Look into the breakup of time taken in each of the baseline process, then apply the tip that Greg mentioned. Also see if you can do some processing/massaging on the data outside the pipeline so that you can reduce the forge times.
Another thing to think at a higher level, do all your customers need the full data (of 12 million)? If not you can think of sharding your Endeca instance.
Thanks for the reply Greg and Pankaj.
I cannot see <arg>--threads</arg><arg>4</arg> in "DataIngest.xml" file. Instead I can see it in Dgraph_defaults.xml file. By default it is set to 2. Is it the same which you have mentioned? And I will try with the other tips which you have mentioned. Thanks a lot.
Yes. we need all 12 million data and we control data for different users via navigation queries.
You have to add the <arg>--threads</arg><arg>4</arg> to the Dgidx block. It is not there by default.

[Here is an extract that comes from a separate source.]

{"compound": "vacancy-compensated Be-doped Pca2₁ ZrO2, Be on 3.12% of cation sites and vacancies on 1.56% of O sites", "system": "one Zr31BeO63 quasi-random supercell as a single-domain (111) film, equibiaxial strain of 0%, Voigt axes set with 1 on the long axis and 3 on the polarization vector counted from the fluorite structure", "method": "DFT (r2SCAN)", "remark": "not checked against measurements; functionals disagree widely", "substrate-clamped piezoelectric constant d33,f in the out-of-plane direction [pm/V]": -1.73}
{"compound": "Σ3 (111)[1-10] symmetric tilt grain boundary of CsCl-structured RuAl with substitutional Ni on Ru sites", "system": "GB solute coverage = 3.24 atoms nm⁻²", "method": "LAK + Landauer transport", "remark": "the same calculation in r2SCAN missed its lab check on pure metals' clean boundaries; the solute hardly binds there; the solute's site lies off the boundary plane; may not be converged", "ΔRA relative to the clean boundary [fΩ m²]": -0.27, "area-normalized resistance [fΩ m²]": 1.26, "average electron reflection coefficient [%]": 63.6, "areal Landauer conductance [×10¹⁵ S/m²]": 0.5060}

If Dgidx is taking a long time, adding the threads and revisiting which fields are enabled for keyword search will help with that. Please post how many fields are enabled for search before and after, with the corresponding times.
Thanks a lot Greg.
I increased the no of threads for Dgidx to 12. Now my baseline runs better than before. We haven't enabled all the properties and dimensions for search. We have enabled only few properties for record search which was client's requirement. So that can't be disabled. Is there any other way to further improve the speed of indexing?